I have tried to track a ball and show her a 3D presentation in Unity but tracking seems really slow, it can’t track the ball if it moves fast.
Was using 2D and 3D tracking examples, is there any better way to track ball position in real space?
Thanks
Hi @TomiHR, welcome to the forums
I have tried to track a ball and show her a 3D presentation in Unity but tracking seems really slow, it can’t track the ball if it moves fast.
- When you mean slow, do you mean you lose tracking when it moves fast, or that the 2D/3D box is slow to follow?
- What model/classes are you using to track the ball?
Was using 2D and 3D tracking examples, is there any better way to track ball position in real space?
Unfortunately, I think the Object Detection samples are the way to go right now for it. I noticed an important latency while testing this sample on my side, we’ll work on reducing it.
Best,
Jean-Loup
I am using an Object Detection sample, and yes, there is latency when tracking the ball; the virtual ball is catching up with the actual ball, which is really obvious.
Can you give me some tips on how to maybe reduce it a little bit?
@TomiHR
I found out that, unfortunately, the smoothing parameter is not (yet) exposed in the API. I added this to our backlog, and I’ll try to push it, however I have no date to give for when it will be available.
In the meantime, using more fps (so, lowering the resolution + specifying max fps for the mode) should decrease the latency a little. You can also try using MULTI_CLASS_BOX_MEDIUM
instead of ACCURATE
, but I don’t think you there is anything else for now.
Sorry for the inconvenience, it’s definitely something we will improve.
Best,
Jean-Loup
We were testing today, and tracking has problems when the ball is too fast, do you have any tips on what we can do to make it more reliable?
We have a case where the ball is hitting the wall and because of the delay id does not detect contact with the wall in 3D space, 3D ball is returning back much sooner because of smoothing.
For now, except for increasing the camera’s FPS, there is not really anything you can do.
Please send us a video and an SVO of what’s happening (either here or to support@stereolabs.com), we should be able to try things faster and hopefully provide some help before the smoothing setting is available.
Sorry for the inconvenience,
Best,
Jean-Loup
I have set camera FPS to 60, can it go higher?
If you use the VGA resolution, you can go to 100 fps.
Here is the video of use, this is just a demo, there will be a led screen in the place of the black cloth.
Smoothing is really aggressive, if you maybe can provide SDK with smoothing turned off?
We have a project that needs to be done by 14. of this month.

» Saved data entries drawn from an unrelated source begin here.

GGA-PBEsol predicts that CdTi (space group #129) has a cell volume per atom of 18.2 Å³/atom. In experiments on it, the volume is 18.88 Å³/atom (diffraction).

r²SCAN predicts that Zr2Co2Pd (space group Immm) has a formation enthalpy of -0.32 eV per atom.

HSE gives CaCe3Se4 (space group Cmmm) an average DOS within approximately ±0.4 eV of the Fermi level of 0.357 states/eV per atom, a spin polarization near the Fermi level of 2.33 % and a largest single-site spin moment (m_max) of 1.002 μB.

HSE gives F2La2SSe (space group #99) (1 + 1 superlattice) a calculated VBM–CBM gap of 2.14 eV.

Simulation summary

crystal & system & functional & remark & segregation energy from a substitutional site in bulk CuAl2 (negative if bound) [eV] \\
\hline
Co substituting for Al at the (101)[010] symmetric tilt grain boundary in θ-CuAl2 & substituting for Al 3.5 Å from the boundary plane, one solute atom per 0.92 nm² & r²SCAN & not checked against measurements; a lower structure of the clean boundary exists & -0.07 \\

First-principles data

Q: What does r2SCAN meta-GGA give for ordered Cd0.25Mg0.75Te0.25S0.25Se0.5 (Amm2)?
A: The mean electron mass is 0.21 electron masses.

Q: What does r2SCAN meta-GGA give for ordered Cs0.5Rb0.25K0.25H (Cmmm) (remark: doubtful)?
A: The mean electron mass is 0.51 electron masses.

Q: What does DFT (PBEsol) give for CsLi2AsBr6 (R-3)?
A: The mean electron mass is 0.74 electron masses.

Q: What does DFT (PBEsol) give for SbRhF6 (R-3)?
A: The mean electron mass is 0.84 electron masses.

Q: What does r2SCAN meta-GGA give for Ag2CdGeS3Se (Cm)?
A: The mean electron mass is 0.14 electron masses.

Task: estimate the revTPSS result for Li2BaAsP (I4mm) (remark: doubtful: the gap is so narrow that the bands may be inverted).
Answer: mean electron mass 0.37 electron masses

Task: estimate the TASK result for Zn2AsI (I-42d).
Answer: mean electron mass 0.18 electron masses

Q: What does mBJ give for CaZn3SeTe3 (R3m)?
A: The mean electron mass is 0.20 electron masses.

Q: What does r2SCAN+D3(BJ) give for RhAlI6 (C2)?
A: The mean electron mass is 0.96 electron masses.

Task: estimate the N12 result for BaPb2F6 (Immm).
Answer: mean electron mass 0.85 electron masses

Q: What does r2SCAN meta-GGA give for Sr2YAgF8 (I4/mmm)?
A: The mean electron mass is 0.61 electron masses.

Task: estimate the HSE06 hybrid DFT result for SrAl2O4 (strontium aluminate) (Ama2).
Answer: mean electron mass 0.44 electron masses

DFT results

- an isolated pair of neutral Cd and W atoms, lowest electronic state found, spin-unrestricted: scalar-relativistic r²SCAN net number of unpaired electrons at 1.6 Å 4, net number of unpaired electrons at 1.8 Å 6, net number of unpaired electrons at 2 Å 6, net number of unpaired electrons at 2.2 Å 6, net number of unpaired electrons at 2.4 Å 6, net number of unpaired electrons at 2.6 Å 6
DFT-PBEsol run on ScCl2 [R3m, No. 160] finished: mass density = 2.76 g cm⁻³, electronic density of states at the Fermi level N(EF) = 0.24 per eV per atom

Crystal; Symmetry; Functional; Volume per atom [A^3/atom]
Li2PtBr6; P-31m, no. 162; r²SCAN+rVV10; 26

With DFT-LDA, we obtain for As1 Ga1 In1 Sb1 [Pmm2, No. 25] (biaxially strained by +0.75% in the (010) plane) an E(ε) − E(0) of 1.112 meV atom⁻¹ and an average in-plane normal stress (+ tensile, − compressive) of 0.844 GPa.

Hello, is there any solution to this?
@TomiHR Hi, sorry I missed this message.
Unfortunately, there is no definite solution for now, as in an exposed smoothing parameter.
Depending on your exact setting (your video is a bit cropped), if you know you will only have one ball, you could disable the object tracking and make a custom script using the object data to position the ball in Unity.
In the same idea, you could implement a sort of tracking by checking each time you receive object detection data which object it most likely corresponds to.
How do I do that
In the same idea, you could implement a sort of tracking by checking each time you receive object detection data which object it most likely corresponds to.
Disabling the tracking (and thus, the smoothing)
First step is see what you get when you “just” disable the tracking.
In the ZED_Rig_Mono, go to the “Object Detection” section and:
- uncheck “Enable Tracking”.
- if you’re using MULTI_CLASS_BOX model, make sure to only enable the “sport” category, it should detect only the ball.
Then, in the 3D Object Visualizer gameobject, check the “Show OFF Tracked” to display not tracked detected objects.
Then, you can play the scene. The main drawback is that it will only work with 1 object detected, since all objects are tagged with the same ID “-1” and the scripts use that ID.
Making a custom tracking
To do the tracking, the whole concept is to give the right id to a detected object. You would have to create a function called just after this line, where all detected objects are retrieved. You’d have to store a map pairing an ID and a “previous position”, maybe also a velocity to have a threshold for your search, and find the position in the detected objects that matches this the most (or find out that the object is probably hidden or lost, depending on your thresholds), and update this list each frame.